I know. At first, that seems like an odd proposition, but trust me, I do it, and it’s wonderful—just think about the people watching. When I’m high, those older ladies in their bright Jane Fonda spandex make me crack up; those steroid-fueled men who walk around like roosters make me shake my head slowly; those people who dance on treadmills instead of run make me think I’ve slipped into a different universe, and I love it. Actually, pot makes everything about the gym better because it’s easier to get into the “zone,” stretching feels much better, and for me, that post-lifting pain is dulled via the warm and fuzzy feeling weed lends to sore muscles.

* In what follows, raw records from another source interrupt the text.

Calculated properties

When K2MgHfO4 [C2/m] (+2% uniaxial strain along [001], other dimensions held) is calculated with PBEsol, the electron band mass is 0.78 m_0. When orthorhombic MgSiP2O8 [Amm2] is calculated with TPSS, the electron band mass is 0.49 m_0. When aragonite-type lead carbonate is calculated with GLLB-SC, the electron band mass is 0.73 m_0. When monoclinic PbGeSi4N8 [Pm] is calculated with PBE, the electron band mass is 0.54 m_0. We ran PBE on tetragonal Cu2MgO4 [I41/a] (pressure: 1.5 GPa) and found that its electron band mass is 2.28 m_0. When monoclinic ZnHgCdTe3 [Cm] is calculated with r2SCAN, the electron band mass is 0.06 m_0. We ran PBEsol on In2SnO5 [Pnma] and found that its electron band mass is 0.19 m_0. We ran PBE+D3(BJ) on monoclinic AlCuI3Br [Cm] (pressure: 1 GPa) and found that its electron band mass is 0.57 m_0. When rhombohedral ordered Ge1.5Si1.5N4 [R3] is calculated with PBEsol+D3(BJ), the electron band mass is 0.36 m_0. When trigonal Al3As2Sb [P3m1] is calculated with r2SCAN, the electron band mass is 0.33 m_0. When AlB5N6 [P-62m] (+3% uniaxial strain along [1-100], other dimensions held) is calculated with r2SCAN (remark: doubtful), the electron band mass is 0.75 m_0. We ran AM05 on O3-ScNaO2 [R-3m] and found that its electron band mass is 1.12 m_0. We ran PBE+U on tetragonal TiZrHf2S8 [I-4] (remark: doubtful) and found that its electron band mass is 0.49 m_0. We ran rev-vdW-DF2 on trigonal ordered ZrS1.5Se0.5 [P3m1] and found that its electron band mass is 0.68 m_0. When cubic SrZrO3 [Pm-3m] (at 7.5 GPa) is calculated with PBE, the electron band mass is 0.49 m_0. When cesium silver antimony chloride double perovskite [Fm-3m] (shear strain of +5.4% between the [110] and [001] directions) is calculated with PBE, the electron band mass is 0.36 m_0.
Cs2ReO3Cl3 in Pnma / r2SCAN+rVV10 / dNN(Re–O): 1.72 Å / dNN(Re–Cl): 2.51 Å / dNN(Cs–O): 3.06 Å
BaGaPt in P2_13, no. 198 / DFT-r2SCAN / Vzz(Ba): -1.83 ×10²¹ V/m² / η of the EFG at Ba: 0.00 / Ba quadrupolar coupling magnitude: 10.4 MHz / highest pure quadrupole resonance frequency of barium: 5.22 MHz / Vzz(Ga): 12.1 ×10²¹ V/m² / η of the EFG at Ga: 0.00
DFT results

r²SCAN gives P at the (11-23)[1-100] symmetric tilt grain boundary in hcp Ru (one solute atom per 0.83 nm²) (remark: not checked against measurements; the host has moments that may be an artifact) an energy change on moving the solute from a substitutional site in bulk Ru to the free-surface site where cleavage leaves it of -3.32 eV.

First-principles data

crystal & symmetry & theory & result \\
\hline
AlMn$_2$B$_2$ MAB phase & - & PET-OMat-S (machine-learned potential) & energy of formation -0.50 eV/atom \\
Co$_8$MoTaTi$_2$ & P3m1 & EAM (force field) & volume 13.0 Å³/atom \\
First-principles data

The point defect F_O in B-Nb₂O₅ (C2/c) (8f Wyckoff site, 2 Nb neighbours at a mean 1.94 Å, elemental reservoirs) was studied in r²SCAN with HSE06 band edges (remark: not checked against measurements), where its midgap formation energy equals -1.93 eV and its equilibrium charge state for a mid-gap Fermi level equals 1 e.

The point defect Coᵢ in α-AlF₃ (atoms exchanged with reservoirs of the pure elements) was studied in r²SCAN with HSE06 band edges (remark: a lower state may be missing; not checked against measurements), where its midgap formation energy equals 2.99 eV and its equilibrium charge state for a mid-gap Fermi level equals 1 e.

Within HSE06, interstitial Li in trigonal Te (P3121) (with the pure elements as reservoirs) (remark: an unsure finite-size correction; a lower state may be missing; not checked against measurements) is found to have a midgap formation energy of -0.89 eV, an equilibrium charge state for a mid-gap Fermi level of 1 e and a ΔEf(q = +1) with the Fermi energy at the VBM of -1.25 eV.

Within r²SCAN with HSE06 band edges, a vanadium-on-Si substitution in tetragonal ordered Ge₀.₂₅Si₀.₇₅ (P-4m2) (ordered alloy, 2g site coordinated by 2 Si and 2 Ge (mean distance 2.38 Å), elemental reservoirs) (remark: not checked against measurements) is found to have a midgap formation energy of 2.18 eV and an equilibrium charge state for a mid-gap Fermi level of -1 e.

Within r²SCAN with HSE06 band edges, the point defect Se_C in 4H-SiC (at the 2b position with 4 silicon neighbors averaging 1.88 Å away, atoms exchanged with the elements in their pure form) (remark: not converged with the cell's size; not checked against measurements) is found to have a midgap formation energy of 3.46 eV and an equilibrium charge state for a mid-gap Fermi level of 2 e.

The point defect Ruᵢ in cubic InP (F-43m) (atoms exchanged with reservoirs of the pure elements) was studied in rev-vdW-DF2 with HSE06 band edges (remark: a lower state may be missing; not checked against measurements), where its midgap formation energy equals 3.31 eV and its equilibrium charge state for a mid-gap Fermi level equals 1 e.

The point defect Ca_In in zinc-blende InAs (F-43m) (atoms exchanged with reservoirs of the pure elements) was studied in HSE06 (remark: not checked against measurements), where its midgap formation energy equals 0.06 eV, its equilibrium charge state for a mid-gap Fermi level equals -1 e, its ΔEf(q = 0) with the Fermi energy at the VBM equals 0.15 eV and its ΔEf(q = -1) with the Fermi energy at the VBM equals 0.27 eV.

Within rev-vdW-DF2 with HSE06 band edges, Sb on Al's site in InAl7N8 (Cm) (an ordered alloy, on the 2a site with 4 N neighbours at a mean 1.91 Å, with the pure elements as reservoirs) (remark: not checked against measurements) is found to have a midgap formation energy of 5.64 eV and an equilibrium charge state for a mid-gap Fermi level of 2 e.

Within HSE06, the point defect Znᵢ in hexagonal CdS (atoms exchanged with reservoirs of the pure elements) (remark: a lower state may be missing; not checked against measurements) is found to have a midgap formation energy of 0.60 eV, an equilibrium charge state for a mid-gap Fermi level of 2 e, a ΔEf(q = +2) with the Fermi energy at the VBM of -1.63 eV, a ΔEf(q = +1) with the Fermi energy at the VBM of 0.26 eV and a ΔEf(q = 0) with the Fermi energy at the VBM of 2.27 eV.

Within rev-vdW-DF2 with HSE06 band edges, the point defect Liᵢ in B3 AlAs (atoms exchanged with reservoirs of the pure elements) (remark: a lower state may be missing; not checked against measurements) is found to have a midgap formation energy of -0.43 eV and an equilibrium charge state for a mid-gap Fermi level of 1 e.

The point defect Cu_Ga in zinc-blende GaAs (F-43m) (atoms exchanged with reservoirs of the pure elements) was studied in rev-vdW-DF2 with HSE06 band edges (remark: not checked against measurements), where its midgap formation energy equals 1.40 eV and its equilibrium charge state for a mid-gap Fermi level equals -2 e.

Within HSE06, the point defect Ge_Pb in tetragonal PbTiO₃ (atoms exchanged with reservoirs of the pure elements) (remark: not checked against measurements) is found to have a midgap formation energy of 0.49 eV, an equilibrium charge state for a mid-gap Fermi level of 0.00 e, a ΔEf(q = +2) with the Fermi energy at the VBM of -1.83 eV and a ΔEf(q = 0) with the Fermi energy at the VBM of 0.49 eV.

Within rev-vdW-DF2 with HSE06 band edges, the point defect Ti_Zr in orthorhombic ordered Hf₀.₅Zr₀.₅O₂ (Cmmm) (atoms exchanged with reservoirs of the pure elements) (remark: not checked against measurements) is found to have a midgap formation energy of 1.27 eV and an equilibrium charge state for a mid-gap Fermi level of 0.00 e.

Within r²SCAN with HSE06 band edges, the point defect Ga_Sc in cubic Sc₂O₃ (8a site, 6-fold coordinated by O, average neighbour distance 2.12 Å, with elemental reservoirs) (remark: a lower state may be missing; not checked against measurements) is found to have a midgap formation energy of 4.87 eV and an equilibrium charge state for a mid-gap Fermi level of 0.00 e.

The point defect C_B in c-BN (atoms exchanged with reservoirs of the pure elements) was studied in HSE06 (remark: not checked against measurements), where its midgap formation energy equals 4.54 eV, its equilibrium charge state for a mid-gap Fermi level equals 1 e, its ΔEf(q = +1) with the Fermi energy at the VBM equals 1.64 eV and its ΔEf(q = -1) with the Fermi energy at the VBM equals 11.94 eV.

Within r²SCAN with HSE06 band edges, the point defect La_Ta in anosovite-type Ta₃N₅ (site 8f (6 N, ⟨d⟩ = 2.09 Å), Δμ(La) = -2.82 eV, Δμ(Ta) = -1.68 eV) (remark: not checked against measurements) is found to have a midgap formation energy of 3.93 eV.

The point defect Na_B in cubic BAs (atoms exchanged with reservoirs of the pure elements) was studied in rev-vdW-DF2 with HSE06 band edges (remark: not converged with the cell's size; not checked against measurements), where its midgap formation energy equals 4.50 eV and its equilibrium charge state for a mid-gap Fermi level equals 0.00 e.

The point defect As_Zr in tetragonal ZrSiO₄ (I4₁/amd) (atoms exchanged with reservoirs of the pure elements) was studied in HSE06 (remark: a hybrid suits this metal reservoir poorly; not checked against measurements), where its midgap formation energy equals 9.67 eV, its equilibrium charge state for a mid-gap Fermi level equals -1 e, its ΔEf(q = +1) with the Fermi energy at the VBM equals 9.20 eV and its ΔEf(q = -1) with the Fermi energy at the VBM equals 12.89 eV.

The point defect Sb_Zn in ordered inverse spinel Zn₂SnO₄ (P4₁22) (Wyckoff position 4c, 4-fold coordinated by O, mean distance 1.99 Å, elemental reservoirs) was studied in r²SCAN with HSE06 band edges (remark: an unsure finite-size correction; not checked against measurements), where its midgap formation energy equals 1.12 eV and its equilibrium charge state for a mid-gap Fermi level equals 3 e.

The point defect Cl_As in CuAu-ordered Ga₀.₅Al₀.₅As (P-4m2) (ordered alloy, elemental reference states for all atomic chemical potentials) was studied in r²SCAN with HSE06 band edges (remark: not checked against measurements), where its midgap formation energy equals 0.83 eV and its equilibrium charge state for a mid-gap Fermi level equals 2 e.

K on Zr's site in ZrO2 (Pca21) (with the pure elements as reservoirs) was studied in HSE06 (remark: a hybrid suits this metal reservoir poorly; not checked against measurements), where its midgap formation energy equals 8.53 eV, its equilibrium charge state for a mid-gap Fermi level equals -3 e, its ΔEf(q = 0) with the Fermi energy at the VBM equals 12.46 eV, its ΔEf(q = -1) with the Fermi energy at the VBM equals 13.54 eV and its ΔEf(q = -3) with the Fermi energy at the VBM equals 16.82 eV.

The point defect Ge_Be in alpha-BeO (atoms exchanged with reservoirs of the pure elements) was studied in HSE06 (remark: not checked against measurements), where its midgap formation energy equals 8.04 eV, its equilibrium charge state for a mid-gap Fermi level equals 2 e, its ΔEf(q = +2) with the Fermi energy at the VBM equals -1.52 eV, its ΔEf(q = 0) with the Fermi energy at the VBM equals 8.55 eV, its ΔEf(q = -1) with the Fermi energy at the VBM equals 15.90 eV and its ΔEf(q = -2) with the Fermi energy at the VBM equals 23.56 eV.

As on Ga's site in wurtzite GaN (P63mc) (with the pure elements as reservoirs) was studied in rev-vdW-DF2 with HSE06 band edges (remark: not checked against measurements), where its midgap formation energy equals 2.40 eV and its equilibrium charge state for a mid-gap Fermi level equals 2 e.

The point defect Oᵢ in zinc-blende Ge₀.₅Si₀.₅ (F-43m) (atoms exchanged with reservoirs of the pure elements) was studied in HSE06 (remark: a lower state may be missing; not checked against measurements), where its midgap formation energy equals -1.78 eV, its equilibrium charge state for a mid-gap Fermi level equals 0.00 e and its ΔEf(q = 0) with the Fermi energy at the VBM equals -1.78 eV.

Hell, even Men’s Health wrote about the wonders of working out high (you can read the article HERE), so the trend is picking up. But really, the reason most of these marijuana gyms opened is that their proprietors wanted to break the “lazy stoner” stereotype. These people wanted to come out loud and proud to prove that active people smoke pot too, and that in many cases, marijuana can make activity easier, not harder. So, just in case you wanted to try it for yourself, I’ve decided to use this week’s post to highlight my favorite pre and post workout cannabis products; let’s get started…

I always start by eating a few GO Beans from 1906, but my tolerance is embarrassingly high, so I’d recommend starting out with one. This is one of those newfangled edibles wherein the cannabinoids have been microencapsulated to make them water-soluble, which sounds fancy, but all you really need to know is that because of this, you start to feel the effect within 20 minutes instead of waiting an hour. Also, chocolate-covered coffee beans are obviously caffeinated, which is perfect for a pre-workout pick-me-up. That, and I prefer edibles over smokables before my workout because the last thing you want before some heavy breathing is a smoker’s cough.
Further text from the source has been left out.